In what is the second largest breach in history – behind the Yahoo hack in 2013 – Marriott’s Starwood Hotels announced a massive data breach, affecting a staggering 500 million guests. Compromised data includes contact and credit card information, date of birth, and even passport numbers. While we can’t protect our information stored with major institutions, we can take control of our personal information security on our own computers. Here, what you need to know.
As soon as I got off the phone with security expert Robert Siciliano, I took his advice.
I updated my MacBook Air operating system. All it took was hitting a couple of keys and letting the download finish.
But of course I’d been putting it off.
My personal motto: if it’s not a must, let it rust.
Siciliano is the opposite.
He not only stays on top of everything, he anticipates trouble and takes all necessary measures to avoid it.
He advises the rest of us to do the same.
More advice from Siciliano about protecting yourself:
* Do check your credit card statements and check them twice. “Make sure they are clear of fraudulent charges. You can look at them everyday on your mobile and get alerts every time a charge is made.”

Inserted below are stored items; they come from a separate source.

Relaxed structures from a DFT study of HF adsorbed on Ru(0001), with a full layer of H in fcc hollows

They can include metastable forms and reference structures, such as a clean host or a free molecule. Learned potentials proposed many of the starting structures, and made any amorphous part.

A slab (FH17Ru64), relaxed in r2SCAN+rVV10 with the first 32 atoms held:
82
Lattice="10.788 0 0 -5.394 9.3427 0 0 0 24" pbc="T T F"
Ru 0 1.557 5
Ru 2.697 1.557 5
Ru 5.394 1.557 5
Ru 8.091 1.557 5
Ru -1.349 3.893 5
Ru 1.349 3.893 5
Ru 4.045 3.893 5
Ru 6.743 3.893 5
Ru -2.697 6.229 5
Ru 0 6.229 5
Ru 2.697 6.229 5
Ru 5.394 6.229 5
Ru -4.045 8.564 5
Ru -1.349 8.564 5
Ru 1.349 8.564 5
Ru 4.045 8.564 5
Ru 1.349 0.779 7.126
Ru 4.045 0.779 7.126
Ru 6.743 0.779 7.126
Ru 9.44 0.779 7.126
Ru 0 3.114 7.126
Ru 2.697 3.114 7.126
Ru 5.394 3.114 7.126
Ru 8.091 3.114 7.126
Ru -1.349 5.45 7.126
Ru 1.349 5.45 7.126
Ru 4.045 5.45 7.126
Ru 6.743 5.45 7.126
Ru -2.697 7.786 7.126
Ru 0 7.786 7.126
Ru 2.697 7.786 7.126
Ru 5.394 7.786 7.126
Ru 0.005 1.554 9.233
Ru 2.702 1.555 9.231
Ru 5.399 1.554 9.232
Ru 8.096 1.554 9.234
Ru -1.343 3.89 9.23
Ru 1.354 3.89 9.233
Ru 4.051 3.89 9.232
Ru 6.747 3.89 9.234
Ru -2.692 6.226 9.233
Ru 0.005 6.226 9.232
Ru 2.702 6.226 9.233
Ru 5.399 6.226 9.233
Ru -4.04 8.562 9.232
Ru -1.344 8.561 9.231
Ru 1.354 8.562 9.232
Ru 4.051 8.561 9.233
Ru 1.356 0.774 11.337
Ru 4.053 0.774 11.342
Ru 6.753 0.774 11.337
Ru 9.448 0.774 11.338
Ru 0.007 3.111 11.337
Ru 2.701 3.113 11.334
Ru 5.403 3.113 11.337
Ru 8.1 3.111 11.336
Ru -1.341 5.445 11.337
Ru 1.356 5.446 11.337
Ru 4.054 5.445 11.337
Ru 6.75 5.446 11.338
Ru -2.69 7.781 11.337
Ru 0.008 7.777 11.334
Ru 2.705 7.782 11.338
Ru 5.402 7.782 11.337
H 2.716 0 12.376
H -1.338 2.33 12.373
H 1.356 2.331 12.371
H 4.047 2.321 12.369
H 6.763 2.335 12.368
H -2.687 4.667 12.373
H 0.01 4.666 12.373
H 2.707 4.666 12.374
H 5.405 4.665 12.375
H -4.034 7.002 12.373
H -1.339 6.998 12.372
H 1.359 7.002 12.373
H 4.056 7.001 12.372
H -5.383 9.338 12.374
H 0 9.334 12.368
H 2.707 9.338 12.375
H 5.148 1.426 13.945
F 5.39 1.536 14.834

A slab (FH17Ru64), relaxed in r2SCAN+rVV10 with the first 32 atoms held:
82
Lattice="10.788 0 0 -5.394 9.3427 0 0 0 24" pbc="T T F"
Ru 0 1.557 5
Ru 2.697 1.557 5
Ru 5.394 1.557 5
Ru 8.091 1.557 5
Ru -1.349 3.893 5
Ru 1.349 3.893 5
Ru 4.045 3.893 5
Ru 6.743 3.893 5
Ru -2.697 6.229 5
Ru 0 6.229 5
Ru 2.697 6.229 5
Ru 5.394 6.229 5
Ru -4.045 8.564 5
Ru -1.349 8.564 5
Ru 1.349 8.564 5
Ru 4.045 8.564 5
Ru 1.349 0.779 7.126
Ru 4.045 0.779 7.126
Ru 6.743 0.779 7.126
Ru 9.44 0.779 7.126
Ru 0 3.114 7.126
Ru 2.697 3.114 7.126
Ru 5.394 3.114 7.126
Ru 8.091 3.114 7.126
Ru -1.349 5.45 7.126
Ru 1.349 5.45 7.126
Ru 4.045 5.45 7.126
Ru 6.743 5.45 7.126
Ru -2.697 7.786 7.126
Ru 0 7.786 7.126
Ru 2.697 7.786 7.126
Ru 5.394 7.786 7.126
Ru 0.005 1.554 9.232
Ru 2.702 1.554 9.232
Ru 5.399 1.554 9.232
Ru 8.096 1.554 9.233
Ru -1.344 3.89 9.232
Ru 1.354 3.89 9.232
Ru 4.05 3.89 9.232
Ru 6.748 3.89 9.232
Ru -2.692 6.226 9.232
Ru 0.005 6.226 9.233
Ru 2.702 6.226 9.233
Ru 5.399 6.226 9.233
Ru -4.041 8.562 9.232
Ru -1.343 8.562 9.232
Ru 1.353 8.562 9.233
Ru 4.051 8.562 9.233
Ru 1.355 0.773 11.34
Ru 4.055 0.773 11.338
Ru 6.75 0.774 11.338
Ru 9.447 0.774 11.337
Ru 0.003 3.113 11.334
Ru 2.705 3.112 11.339
Ru 5.405 3.112 11.335
Ru 8.098 3.11 11.337
Ru -1.341 5.446 11.337
Ru 1.356 5.446 11.337
Ru 4.053 5.446 11.337
Ru 6.75 5.445 11.337
Ru -2.689 7.777 11.335
Ru 0.008 7.782 11.337
Ru 2.705 7.781 11.338
Ru 5.402 7.782 11.337
H -1.34 2.33 12.373
H 1.354 2.332 12.368
H 4.061 2.335 12.368
H 6.754 2.33 12.373
H -2.687 4.666 12.373
H 0.009 4.667 12.373
H 2.707 4.662 12.376
H 5.405 4.667 12.373
H -4.035 7 12.373
H -1.338 7 12.373
H 1.358 7.001 12.373
H 4.056 7.001 12.373
H -5.38 9.339 12.376
H -2.689 9.331 12.369
H 0.008 9.338 12.375
H 2.707 9.338 12.373
H 2.636 1.581 13.918
F 2.707 1.566 14.843

A slab (FH17Ru64), relaxed in rev-vdW-DF2 with the first 32 atoms held:
82
Lattice="10.8452 0 0 -5.4226 9.3922 0 0 0 24.1272" pbc="T T F"
Ru 0 1.565 5.027
Ru 2.711 1.565 5.027
Ru 5.423 1.565 5.027
Ru 8.134 1.565 5.027
Ru -1.356 3.914 5.027
Ru 1.356 3.914 5.027
Ru 4.066 3.914 5.027
Ru 6.779 3.914 5.027
Ru -2.711 6.262 5.027
Ru 0 6.262 5.027
Ru 2.711 6.262 5.027
Ru 5.423 6.262 5.027
Ru -4.066 8.609 5.027
Ru -1.356 8.609 5.027
Ru 1.356 8.609 5.027
Ru 4.066 8.609 5.027
Ru 1.356 0.783 7.164
Ru 4.066 0.783 7.164
Ru 6.779 0.783 7.164
Ru 9.49 0.783 7.164
Ru 0 3.131 7.164
Ru 2.711 3.131 7.164
Ru 5.423 3.131 7.164
Ru 8.134 3.131 7.164
Ru -1.356 5.479 7.164
Ru 1.356 5.479 7.164
Ru 4.066 5.479 7.164
Ru 6.779 5.479 7.164
Ru -2.711 7.827 7.164
Ru 0 7.827 7.164
Ru 2.711 7.827 7.164
Ru 5.423 7.827 7.164
Ru 0.005 1.563 9.28
Ru 2.717 1.562 9.281
Ru 5.428 1.562 9.281
Ru 8.139 1.562 9.28
Ru -1.35 3.911 9.28
Ru 1.361 3.911 9.28
Ru 4.072 3.911 9.28
Ru 6.783 3.911 9.281
Ru -2.706 6.259 9.281
Ru 0.005 6.259 9.281
Ru 2.716 6.259 9.281
Ru 5.428 6.259 9.28
Ru -4.062 8.607 9.281
Ru -1.35 8.607 9.281
Ru 1.361 8.607 9.281
Ru 4.072 8.607 9.281
Ru 1.364 0.778 11.396
Ru 4.074 0.779 11.396
Ru 6.785 0.779 11.396
Ru 9.496 0.778 11.398
Ru 0.007 3.128 11.398
Ru 2.722 3.129 11.393
Ru 5.429 3.127 11.396
Ru 8.136 3.13 11.393
Ru -1.349 5.475 11.396
Ru 1.362 5.475 11.396
Ru 4.074 5.475 11.395
Ru 6.785 5.475 11.396
Ru -2.704 7.823 11.396
Ru 0.007 7.823 11.396
Ru 2.718 7.823 11.396
Ru 5.43 7.82 11.393
H -1.349 2.346 12.436
H 1.369 2.349 12.436
H 4.077 2.343 12.441
H 6.786 2.343 12.44
H -2.703 4.692 12.44
H 0.009 4.687 12.442
H 2.722 4.692 12.44
H 5.431 4.691 12.44
H -4.058 7.039 12.441
H -1.347 7.039 12.44
H 1.365 7.039 12.441
H 4.076 7.038 12.44
H -5.416 9.38 12.436
H -2.703 9.388 12.442
H 0.01 9.387 12.441
H 2.724 9.389 12.442
H -0.13 1.675 14.054
F -0.045 1.611 14.987

A slab (FH17Ru64), relaxed in vdW-DF2 with the first 32 atoms held:
82
Lattice="11.1785 0 0 -5.5893 9.6809 0 0 0 24.8688" pbc="T T F"
Ru 0 1.613 5.181
Ru 2.795 1.613 5.181
Ru 5.589 1.613 5.181
Ru 8.384 1.613 5.181
Ru -1.398 4.034 5.181
Ru 1.398 4.034 5.181
Ru 4.191 4.034 5.181
Ru 6.987 4.034 5.181
Ru -2.795 6.455 5.181
Ru 0 6.455 5.181
Ru 2.795 6.455 5.181
Ru 5.589 6.455 5.181
Ru -4.191 8.874 5.181
Ru -1.398 8.874 5.181
Ru 1.398 8.874 5.181
Ru 4.191 8.874 5.181
Ru 1.398 0.807 7.384
Ru 4.191 0.807 7.384
Ru 6.987 0.807 7.384
Ru 9.782 0.807 7.384
Ru 0 3.227 7.384
Ru 2.795 3.227 7.384
Ru 5.589 3.227 7.384
Ru 8.384 3.227 7.384
Ru -1.398 5.647 7.384
Ru 1.398 5.647 7.384
Ru 4.191 5.647 7.384
Ru 6.987 5.647 7.384
Ru -2.795 8.068 7.384
Ru 0 8.068 7.384
Ru 2.795 8.068 7.384
Ru 5.589 8.068 7.384
Ru 0.006 1.611 9.565
Ru 2.8 1.61 9.566
Ru 5.595 1.61 9.566
Ru 8.389 1.61 9.565
Ru -1.392 4.031 9.564
Ru 1.403 4.031 9.566
Ru 4.198 4.031 9.565
Ru 6.993 4.03 9.568
Ru -2.789 6.451 9.567
Ru 0.005 6.451 9.566
Ru 2.8 6.451 9.566
Ru 5.595 6.451 9.565
Ru -4.186 8.871 9.566
Ru -1.392 8.871 9.566
Ru 1.403 8.871 9.566
Ru 4.197 8.871 9.566
Ru 1.406 0.802 11.745
Ru 4.198 0.803 11.748
Ru 6.992 0.803 11.746
Ru 9.787 0.8 11.746
Ru 0.008 3.225 11.747
Ru 2.803 3.223 11.746
Ru 5.594 3.223 11.747
Ru 8.386 3.226 11.744
Ru -1.391 5.645 11.746
Ru 1.404 5.645 11.746
Ru 4.199 5.644 11.746
Ru 6.992 5.645 11.747
Ru -2.788 8.064 11.747
Ru 0.006 8.064 11.747
Ru 2.8 8.063 11.746
Ru 5.596 8.063 11.746
H -1.384 2.415 12.773
H 1.403 2.422 12.765
H 4.197 2.417 12.769
H 6.992 2.418 12.768
H -2.791 4.838 12.768
H 0.008 4.834 12.768
H 2.802 4.838 12.767
H 5.595 4.838 12.768
H -4.186 7.258 12.769
H -1.391 7.257 12.768
H 1.404 7.257 12.769
H 4.198 7.256 12.767
H -5.587 9.675 12.766
H -2.788 9.677 12.77
H 0.007 9.678 12.768
H 2.804 9.678 12.769
H -0.838 2.212 14.597
F -0.559 2.092 15.486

* Do log into the shipper’s website when you’ve ordered something online and get alerts about when the package is supposed to arrive. “People steal things. Make sure everything is insured. Put up a security camera at the entrance to your property. Cameras are a good deterrent when it comes to bad guys.”

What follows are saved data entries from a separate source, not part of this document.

Zn 18.788 7.763 -0.023
Ta 10.674 0.009 0.104
Zn 8.093 1.57 0.079
Zn 10.675 3.113 0.112
Ta 18.659 4.631 0.051
Zn 16.018 6.167 0.059
Zn 13.448 7.683 0.109
O 4.557 1.343 0.829
O 9.912 7.944 0.834
O 12.347 9.257 0.9
O 15.197 1.527 1.031
O 7.137 3.119 1.02
O 4.336 4.54 1.02
O 9.689 4.68 1.026
O 15.048 4.66 1.02
O 7.005 5.892 1.013
O 12.488 6.116 1.029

* Don’t follow links in the body of emails from banks or credit cards. Instead, go directly to your bank site or credit card site. “If you get an email about your bank statement, ignore the link provided and go directly to the website to check it out.”
* Don’t follow links in an email for a product or service unless you’re positive it’s legitimate. “Bad guys send out deals that are too good to be true. Too often, if someone says ‘Click on this,’ we click on it.” If a company is advertising a sale, you should be able to go to their website to get it without using the link.
* Do consider downloading the free McAfee program — SiteAdvisor — that let’s you determine whether a site is good or bad. “It helps consumers navigate the web safely.”